There’s no tool or platform that allows you to input a handful of financial details to calculate the best possible return for your situation. If there were a guaranteed method of doing so, everyone would use it and all the tax preparers would be out of a job.


There are a number of steps you can take or certain professionals you can work with to increase the likelihood that you maximize the value of your tax return, but it’s not always easy or straightforward.


Filing Status

Married filers have a variety of potential statuses to choose from, and which you pick can influence the size of your return. The other people who have options are those who are not married but have dependents, in which case they can potentially file as single or head of household. People who have lost a significant other might also be able to file in a specific status (Qualifying Widow(er) with Dependent Children Filing Status).


Why does filing status matter? It can influence your tax liability and the standard deductions available. For example, filing as the head of a household with a qualifying dependent entitles you to a higher standard deduction than you would receive as a single filer. Other circumstances, like a son or daughter who covers more than half of a parent’s financial support, might qualify a filer to use that status as well (the parent doesn’t even need to be living with you).


Married filing separately might also result in the loss of some potential deductions and credits. There are only a handful of scenarios where married filing separately may result in a better tax return, including:


  • You or your spouse is subject to the Alternative Minimum Tax (AMT), which may qualify that spouse for additional tax deductions
  • One spouse is entitled to certain itemized deductions due to a lower adjusted gross income (AGI)
  • There are state tax savings opportunities that exceed the cost of losing out on married filing jointly credits


Determining when married filing separately is the best status for your situation isn’t always straightforward, especially if you’re trying to figure out if the savings on Arizona state taxes justify the loss of credit eligibility on federal income taxes. It’s likely in your best interest to consult with an experienced tax preparer for advice before choosing.


Did You Account for All Your Tax Credits?

There are an astonishing number of tax credits available to American taxpayers, from the lifetime learning credit and home energy credits to credits for retirement contributions and childcare. Most DIY tax filers simply don’t know about all the tax credits they are eligible to receive, and it’s not uncommon to miss some. This may result in the taxpayer taking the standard deduction because, based on what they know, it’s higher than their potential itemized deduction, or they simply settle for a less-than-perfect itemized deduction.


Identifying all available tax credits is one of the primary reasons it’s beneficial to consult with an experienced tax preparer.


If you want to get the best return possible, knowing all your tax credits can help. Keep in mind that claiming credits may require evidence, so it’s good to develop the habit of saving receipts and bills to ensure you can verify the expenses.

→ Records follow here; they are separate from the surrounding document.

WHfS4 (C2/m)
functional: rev-vdW-DF2
DOS near EF (about ±0.4 eV): 0.497 states/eV per atom

WSnS2Te2 (Cm)
functional: r2SCAN+rVV10
DOS near EF (about ±0.4 eV): 0.371 states/eV per atom

Ca2 Ga3 In1 Rh4 (P-4m2, #115), In_Rh^0 (site 1 of 3), 30-atom simulation cell
functional: r2SCAN+SOC
DOS near EF (about ±0.4 eV): 0.429 states/eV per atom

Fe4 Pt1 (I4/m, #87)
functional: r2SCAN+rVV10
DOS near EF (about ±0.4 eV): 0.524 states/eV per atom
spin polarisation near the Fermi level: -51.29 %
highest spin moment of any atom: 2.972 μ_B

Ca1 Hf4 S8 (R-3m, #166), Zr_Hf (site 1 of 2), 1 of 8 replaced
functional: OFR2
DOS near EF (about ±0.4 eV): 0.330 states/eV per atom

Cr1 Ru5 Si4 (P4/mmm, #123), v_Ru^0 (site 3 of 3), 40-atom simulation cell
functional: DFT-PBEsol
remark: not the ground state; doubtful: the cells may differ in a second way, such as a distortion that only some of them made, so their differences needn't come from the stated change
DOS near EF (about ±0.4 eV): 0.418 states/eV per atom
net spin magnetic moment per cell: 0.000 μ_B
highest spin moment of any atom: 0.000 μ_B

Ge1 Nb1 Te4, ultrathin sheet
functional: rMS-RPBEl
DOS near EF (about ±0.4 eV): 0.362 states/eV per atom

cubic dititanium carbide, P_C, 12.5% P substitution
functional: DFT-r2SCAN
DOS near EF (about ±0.4 eV): 0.579 states/eV per atom

Ge2 Sn1 Yb2 (P4/mbm, #127), v_Sn^0, 30-atom simulation cell
functional: DFT-r2SCAN
remark: doubtful: the average over energy may be far from the value at the Fermi level itself, and can even change the other way
DOS near EF (about ±0.4 eV): 4.449 states/eV per atom

Fe4 Mo1 Pt1 (F-43m, #216), Pb_Mo, 1 of 4 replaced
functional: r2SCAN+rVV10
remark: doubtful
DOS near EF (about ±0.4 eV): 0.681 states/eV per atom
spin polarisation near the Fermi level: -34.31 %
net spin magnetic moment per cell: 38.14 μ_B
highest spin moment of any atom: 2.719 μ_B

Nb10 Ti1 (C2/m, #12), Mo_Nb (site 1 of 5), 1 of 30 replaced
functional: DFT-HSE06
DOS near EF (about ±0.4 eV): 1.160 states/eV per atom

Cu1 Mo1 Ti2 (P4/mmm, #123), Mn_Ti, 1 of 16 replaced
functional: r2SCAN+rVV10
DOS near EF (about ±0.4 eV): 0.917 states/eV per atom
spin polarisation near the Fermi level: 0.33 %
net spin magnetic moment per cell: 2.97 μ_B
highest spin moment of any atom: 3.537 μ_B

L21 TaCo2Al, Mo_Ta, 1 of 8 replaced
functional: DFT-PBEsol
DOS near EF (about ±0.4 eV): 0.587 states/eV per atom
spin polarisation near the Fermi level: -9.39 %
net spin magnetic moment per cell: 16.37 μ_B
highest spin moment of any atom: 1.058 μ_B

Ti3Nb2Ru6Al (Pmm2), neutral Nb vacancy (site 1 of 2), 24-atom cell
functional: DFT-HSE06
remark: doubtful: the average over energy may be far from the value at the Fermi level itself, and can even change the other way
DOS near EF (about ±0.4 eV): 0.256 states/eV per atom

Al1 Mg14 Zr1 (Amm2, #38), Ag_Mg (site 5 of 7), 1 of 28 replaced
functional: DFT-PBEsol
DOS near EF (about ±0.4 eV): 0.454 states/eV per atom

Ca4 N1 Sn2 (I4_1/amd, #141), C_N, 1 of 4 replaced
functional: r2SCAN+SOC
DOS near EF (about ±0.4 eV): 0.435 states/eV per atom

In6Se3S2 (C2/m)
functional: MS-PBEl
DOS near EF (about ±0.4 eV): 0.206 states/eV per atom

RhCu2Al3 (P-3m1), neutral N interstitial, 36-atom cell
functional: DFT (LDA)
DOS near EF (about ±0.4 eV): 0.270 states/eV per atom

As4 Rh6 Sc1 (P-6m2, #187), v_Rh^0 (11-fold site), 33-atom simulation cell
functional: DFT-PBEsol
DOS near EF (about ±0.4 eV): 0.514 states/eV per atom

Mo1 Te8 Ti2 W1 (P-6m2, #187), v_Ti^0, 48-atom simulation cell
functional: r2SCAN+rVV10
DOS near EF (about ±0.4 eV): 0.278 states/eV per atom

ditantalum silicide (I4/mcm, #140), Mg_Si, 1 of 8 replaced
functional: DFT-HSE06
DOS near EF (about ±0.4 eV): 0.448 states/eV per atom

Au1 Pt3 Sb8 (R-3, #148)
functional: DFT-HSE06
DOS near EF (about ±0.4 eV): 0.255 states/eV per atom

HfZrN2 (Pmmn), neutral Hf vacancy, 32-atom cell
functional: DFT-r2SCAN
DOS near EF (about ±0.4 eV): 0.262 states/eV per atom

Pt5 S4 Se3 Te3 (P3m1, #156), Te_Se^0 (site 1 of 3), 45-atom simulation cell
functional: HSE06+D3(BJ)
DOS near EF (about ±0.4 eV): 0.153 states/eV per atom

Zr4C2AsSe (P-6m2)
functional: DFT-r2SCAN
DOS near EF (about ±0.4 eV): 0.368 states/eV per atom

Al3 Hf1 Ni4 (R-3m, #166), Cd_Al (8-fold site), 1 of 12 replaced
functional: HSE12s
DOS near EF (about ±0.4 eV): 0.355 states/eV per atom

O8 Ti3 W1 (Immm, #71), v_O^0 (site 1 of 3), 36-atom simulation cell
functional: rMS-RPBEl
DOS near EF (about ±0.4 eV): 0.396 states/eV per atom
spin polarisation near the Fermi level: 46.07 %
net spin magnetic moment per cell: 5.97 μ_B
highest spin moment of any atom: 1.122 μ_B

Al1 Mn2 Zn1 (P4/mmm, #123)
functional: DFT-HSE06
DOS near EF (about ±0.4 eV): 0.269 states/eV per atom
spin polarisation near the Fermi level: -22.06 %
highest spin moment of any atom: 4.200 μ_B

niobium monosulfide (P-6m2, #187), Se_S, 12.5% Se substitution
functional: r2SCAN+SOC
remark: doubtful: the cells may differ in a second way, such as a distortion that only some of them made, so their differences needn't come from the stated change
DOS near EF (about ±0.4 eV): 0.564 states/eV per atom

Pt5NiGe3 (Cm)
functional: DFT-HSE06
DOS near EF (about ±0.4 eV): 0.189 states/eV per atom

C2 Hf1 Ta3 (P-3m1, #164), Na_Hf, 25% Na substitution
functional: r2SCAN+SOC
DOS near EF (about ±0.4 eV): 0.494 states/eV per atom

In1 Pd2 Y2 (P4/mbm, #127)
functional: DFT-r2SCAN
DOS near EF (about ±0.4 eV): 0.543 states/eV per atom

Did You Use All Your Deductions?

Credits are subtracted from the taxes you owe. Deductions decrease your income tax liability by reducing your taxable income. In other words, a $3,000 tax credit would reduce $20,000 of taxes owed to $17,000, while a $3,000 deduction would reduce your taxable income from $80,000 to $77,000.


There are two types of deductions: above-the-line and below-the-line deductions. Above-the-line deductions are used while calculating your AGI, while below-the-line deductions are subtracted from your AGI after it has been calculated.


Knowing the deductions you qualify for and how they should be calculated based on their status is another thing a tax preparer can help you with. It’s important to apply these deductions properly to maximize their value and reduce the likelihood that you do something wrong and are forced to pay additional fees, interest or get audited.


Watch the Date

The end of the calendar year can be more important than the tax filing deadline. It can be beneficial to have deductible activities finished within the year you’re claiming them. In other words, you might want to ensure you use all the dollars in your flexible spending account for qualifying healthcare expenses and make all your planned charitable donations or IRA contributions prior to the end of the year. There are exceptions in some circumstances, but it’s often easier to get these done within the tax year.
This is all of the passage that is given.